With the idea of Osun Rural Agricultural Empowerment Programme, I have seen millionaires being made. The school system has changed for good. In terms of provision of grant to schools, it has increased from what it used to be. An average Osun indigene now knows that to walk is an exercise to healthy living. These and many more are things that are being inculcated into the lives of people and it has become a way of life.
Considering the spate of insecurity in this country, especially the activities of the dreaded Boko Haram sect and kidnapping, how do you score the federal government?
One of the things the government should be concerned about is the security of life and property. All other things come after, but these Boko Haram and militancy that you are talking about emanate from poverty. I am sorry to say that if you have a wrong leader at the helm of affairs for eight years in a state, the effect will not be during the period of those eight years, it will be after.
Without mentioning names, that was what happened in Borno State and the spiral effect is all over the country today. I want you to go and look at Borno State just for 20 years, a government came in Borno for 8 years doing nothing and what you have has affected the whole country. It first started in Borno and then Yobe. Yobe was created from Borno. Later it was in Gombe. So long as you have one central police, Nigerians cannot be protected. The question I ask is, ‘because states are going to misuse the police, should we jeopardise the security of 150 millions of Nigerians?’ However Jonathan tries, but as long as we continue to do it this way, you cannot achieve.
Recently, Senator Iyiola Omisore, accused the state government of propaganda and frivolity: do you agree?
The O’yes, O’reap, O’yes tech, O’school, O’meal are propaganda? Not only that, the walk to live itself is propaganda? This government did something and people never commented about it which is creating an identity for the state. This is the foremost programme I have seen in Aregbesola’s administration. That is one legacy he will be leaving behind. He has been able to register it in the minds of people that good virtue matters a lot. “Ipinle Omoluabi” that is what we are in Osun now.
It is possible for another administration to come after 30 years and say ‘this programme, I am not doing it again’. But can he say we should not be “Ipinle Omoluabi´ again? What does he want to call us? Honestly, I am not one of the people that will praise-sing Rauf Aregbesola if he was not doing well.

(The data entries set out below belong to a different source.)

crystal, space group, method, density [g/cm³], energy above competing phases [meV/atom], cohesive energy [eV/atom], states at Fermi level [per eV per atom]
CaMgPb, Pnma, r2SCAN, 5.42, -87, 2.78, 0.04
Calculated properties

r2SCAN+rVV10 run on Ca₂BiSb in R3m, 121Sb Mössbauer spectrum finished: Sb isomer shift relative to InSb = 0.63 mm/s, e²qQ for Sb = -18.16 mm/s, principal component of the electric field gradient at the antimony site = 41.4 ×10²¹ V/m², ηQ(Sb) = 0.00
r²SCAN run on Ti5Ge2Sb2 in Cmce, 121Sb Mössbauer spectrum finished: Sb isomer shift relative to InSb = 1.43 mm/s, e²qQ for Sb = -3.80 mm/s, principal component of the electric field gradient at the antimony site = 8.66 ×10²¹ V/m², ηQ(Sb) = 0.69
r²SCAN run on Ti8Si2Sb in C2/m, 121Sb Mössbauer spectrum finished: Sb isomer shift relative to InSb = 2.57 mm/s, e²qQ for Sb = -3.64 mm/s, principal component of the electric field gradient at the antimony site = 8.30 ×10²¹ V/m², ηQ(Sb) = 0.80
r2SCAN+rVV10 run on CrSbI6 in C2, 121Sb Mössbauer spectrum finished: Sb isomer shift relative to InSb = -8.42 mm/s, e²qQ for Sb = -0.23 mm/s, principal component of the electric field gradient at the antimony site = 0.53 ×10²¹ V/m², ηQ(Sb) = 0.74
r2SCAN+rVV10 run on SbCNS₃F₆ in P1̄, 121Sb Mössbauer spectrum finished: Sb isomer shift relative to InSb = 9.92 mm/s, e²qQ for Sb = -1.29 mm/s, principal component of the electric field gradient at the antimony site = 2.94 ×10²¹ V/m², ηQ(Sb) = 0.74
r2SCAN+rVV10 run on La₂SbTe in Pmmn, 121Sb Mössbauer spectrum finished: Sb isomer shift relative to InSb = 1.18 mm/s, e²qQ for Sb = -0.98 mm/s, principal component of the electric field gradient at the antimony site = 2.24 ×10²¹ V/m², ηQ(Sb) = 0.69
r²SCAN run on Pt₂Sb in C2/m, 121Sb Mössbauer spectrum finished: Sb isomer shift relative to InSb = -0.01 mm/s, e²qQ for Sb = -2.17 mm/s, principal component of the electric field gradient at the antimony site = 4.94 ×10²¹ V/m², ηQ(Sb) = 0.10
r²SCAN run on Pd₅BiSb in P4/mmm, 121Sb Mössbauer spectrum finished: Sb isomer shift relative to InSb = 1.98 mm/s, e²qQ for Sb = -0.79 mm/s, principal component of the electric field gradient at the antimony site = 1.81 ×10²¹ V/m², ηQ(Sb) = 0.00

compound & space group & theory & formation enthalpy [eV/atom] \\
\hline
ordered Li$_{9}$Si$_{3.5}$Ge$_{0.5}$ & P3m1 & GGA-PBE & -0.26 \\
Ti$_{2}$C & R$\bar{3}$m & GGA-PBE & -0.68 \\
Cd8SSeTe6 & Pmm2 & r²SCAN & -0.60 \\
Zr$_{2}$O$_{2}$TeS & P2$_{1}$ & LDA & -2.50 \\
DFT results

crystal  space group  case  theory  remark  result
AlCu2Sc  Fm-3m  -  r2SCAN + SOC  not checked against measurements  ρ₀λ product (constant mean free path approximation) 12.4 ×10⁻¹⁶ Ω m²
PtTaTe5  Cmcm  structure optimized with r2SCAN, axes chosen so that c > b > a  HSE06  without dispersion, so weakly bound layers or chains may lie too far apart  ρλ along the a axis at constant λ 23.0 ×10⁻¹⁶ Ω m²; b-axis ρ₀λ figure of merit in the constant-mean-free-path approximation 571 ×10⁻¹⁶ Ω m²; ρ₀λ product along c (constant mean free path approximation) 40.6 ×10⁻¹⁶ Ω m²; resistivity times electron mean free path (same λ for all states, from the directional mean of the conductivity) 42.9 ×10⁻¹⁶ Ω m²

First-principles data

| Formula | Case | Functional | Result |
|---|---|---|---|
| epsilon-TiO | Cr atom occupying a Ti lattice site (Cr_{Ti}) (3-fold site), 1/18 substitution | MVS | D(E) averaged from about 0.4 eV below to about 0.4 eV above EF 0.227 states/eV per atom; spin polarization ratio near the Fermi energy 37.39 %; M_tot per cell 2.308 μB |
| 211 MAX phase Ti2AlC | Si atom occupying a Ti lattice site (Si_{Ti}), 1/16 substitution | r2SCAN | D(E) averaged from about 0.4 eV below to about 0.4 eV above EF 0.372 states/eV per atom |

Computed values

We ran r2SCAN on Rb$_{2}$H$_{2}$S in C2/c and found that its mean distance from the S site to its 10 nearest neighbours is 3.377 Å.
Computed values

Ti-site-substituted SrTiO₃ in the perovskite structure (1 Zr per 4 f.u.), zero applied stress by LDA (remark: not checked against measurements) → E − 0.75 E(perovskite SrTiO₃) − 0.25 E(perovskite SrZrO₃) 65.8 meV per formula unit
At the r2SCAN level, monoclinic AuCa2As2 [#12] shows an ε″ (interband, 0.5 eV) of 4.2, an ε″ (interband, 0.75 eV) of 3.0, an ε″ (interband, 1 eV) of 2.8, an ε″ (interband, 1.25 eV) of 6.7, an ε″ (interband, 1.5 eV) of 11 and an ε″ (interband, 2 eV) of 13.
Calculated properties

| formula | space group | case | expt. | functional | remark | result |
|---|---|---|---|---|---|---|
| β-Si3N4 | - | Si_{N}-O_{N} associate, lowest formation energy configuration for each q | - | HSE | not checked against measurements | formation energy relative to the unstrained crystal at -1.5% hydrostatic volume strain, defect charge 0 249 meV; formation energy relative to the unstrained crystal at +1.5% hydrostatic volume strain, defect charge 0 -261 meV; ΔE_form (-2% biaxial strain, (001) plane, q = 0) 363 meV; ΔE_form (-1% strain, uniaxial stress ∥ [100], q = 0, most stable orientation) -108 meV; ΔE_form (+1% strain, uniaxial stress ∥ [100], q = 0, most stable orientation) -177 meV |
| otherwise H-terminated Si(110) | - | band of the bend of SiH bonded to three Si (4 modes per cell) at the reacting site after the step SiH3CH3(g) → SiH2CH3* + H* (at two bonded surface atoms (bare Si and bare Si)), in-plane cell area of 1.3 nm² | - | rev-vdW-DF2 | not checked against measurements; the product may have lower forms | IR intensity per cell with the field normal to the surface 1.9 km/mol |
| glassy InGaZnO4 | - | O atom (bonded to 1 In, 1 Ga and 1 Zn; to 1 In, 1 Ga and 2 Zn without the defect; 3.52 Å from the defect) at an O vacancy holding one H (charge -1; as H on metal; the missing O was bonded to 2 Ga and 1 Zn; nearest metals Ga at 1.6 Å, Zn at 1.6 Å, Ga at 1.9 Å, Zn at 3.6 Å and Ga at 3.8 Å) | - | r²SCAN | such values missed their lab check; a learned potential made the glass; metals trap two of the electrons, and in HSE06 such forms are almost never as stable as charge +1; includes a lasting rearrangement of the glass | ¹⁷O quadrupole coupling C_Q (eQV_zz/h) 3.92 MHz; EFG tensor asymmetry 0.31 |
| polar o-HfO2 with 9.38% of the cations replaced by Ti | - | fully relaxed, one Hf29Ti3O64 special quasirandom structure (SQS), single-domain, x_1 along the long axis and x_3 along P, with P referenced to fluorite | - | r2SCAN+rVV10 | not checked against measurements | C44 92 GPa; C55 86 GPa; C66 133 GPa |
| zinc-blende InAs | F-43m, no. 216 | Zn_{In} | InAs (F-43m): defect level above the valence band 10 meV (for Zn, acceptor), defect level above the valence band 25 meV (for Zn, acceptor) | HSE06 + a hydrogenic model with r2SCAN's band mass | spin-orbit coupling matters here, and is left out; this method missed its lab check | transition level ε(0/−) measured from the VBM 0.02 eV; transition level ε(0/−) measured down from the CBM 0.40 eV |
| single Ge-for-Al substitution in the surface plane of Al3Sc(111) with mixed Al/Sc termination | - | - | - | r2SCAN+rVV10 on rescaled rev-vdW-DF2 geometries | the same calculation in rev-vdW-DF2 missed its lab check on pure metals | formation energy of substitutional Ge on the Al site (referenced to the elemental solids) -0.49 eV; seg. energy (ref. like site at depth 4.9 Å, negative favors this site) -0.54 eV |
| T-phase (P42/nmc) Hf0.5Zr0.5O2 (110) film with 8 layers of metal ions and vacuum on both sides | - | indices based on a 3.6 × 3.6 × 5.2 Å unit cell, alternating Hf/Zr layers, 2 substitution(s) of 2 F for one O per 26 Å² on each side | - | r2SCAN+rVV10 | not checked against measurements; it may have no barrier to the lower form; only metastable | surface stress σ_s parallel to the 5.06 Å side of the cell (+ tensile, − compressive) 0.05 N/m; in-plane surface stress normal to the 5.06 Å lattice vector (positive = tensile) -2.78 N/m; surface shear stress magnitude along the 5.06 Å cell vector 0.04 N/m |
| ZrN | Fm-3m, no. 225 | Al diffusing by the vacancy mechanism, on the Zr sublattice, in a pair with one Zr vacancy | - | r²SCAN | this method missed its lab check | Q at fixed vacancy concentration 3.72 eV |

I will not only criticise him. I will walk up to him and tell him he has not done well. The truth is Osun is no more for grabs for anybody who doesn’t have what it takes anymore because the strides we have recorded in this state, no Osun person will want to reverse our trend. Honestly, Rauf is doing well in all ramifications.
As an accountant, don’t you think that the governor should prioritise his projects?
What is going on in Osun is what you call financial re-engineering. In a lay man’s language, it means I want to do N4billion project that will take the contractor 4 years to complete and I then say before I can start the project I have to get the N4billion; the contractor is not going to take the total sum from me at once. What should matter to is cash flow. At the time 100million is given to that contractor, when money is required we will still be able to provide for the contractor. The idea of paying huge money is outdated.
That is why I said Aregbesola is doing things outside the box because new trend and vision requires new reasoning. If they are not opening up these roads, if they are not doing all these projects, these areas will be impassable in another year. I don’t know if you remember what traffic used to be in those days in Lagos? Population is increasing and there is no infrastructure to match it. We are going to be in a chaos. The infrastructure is already needed.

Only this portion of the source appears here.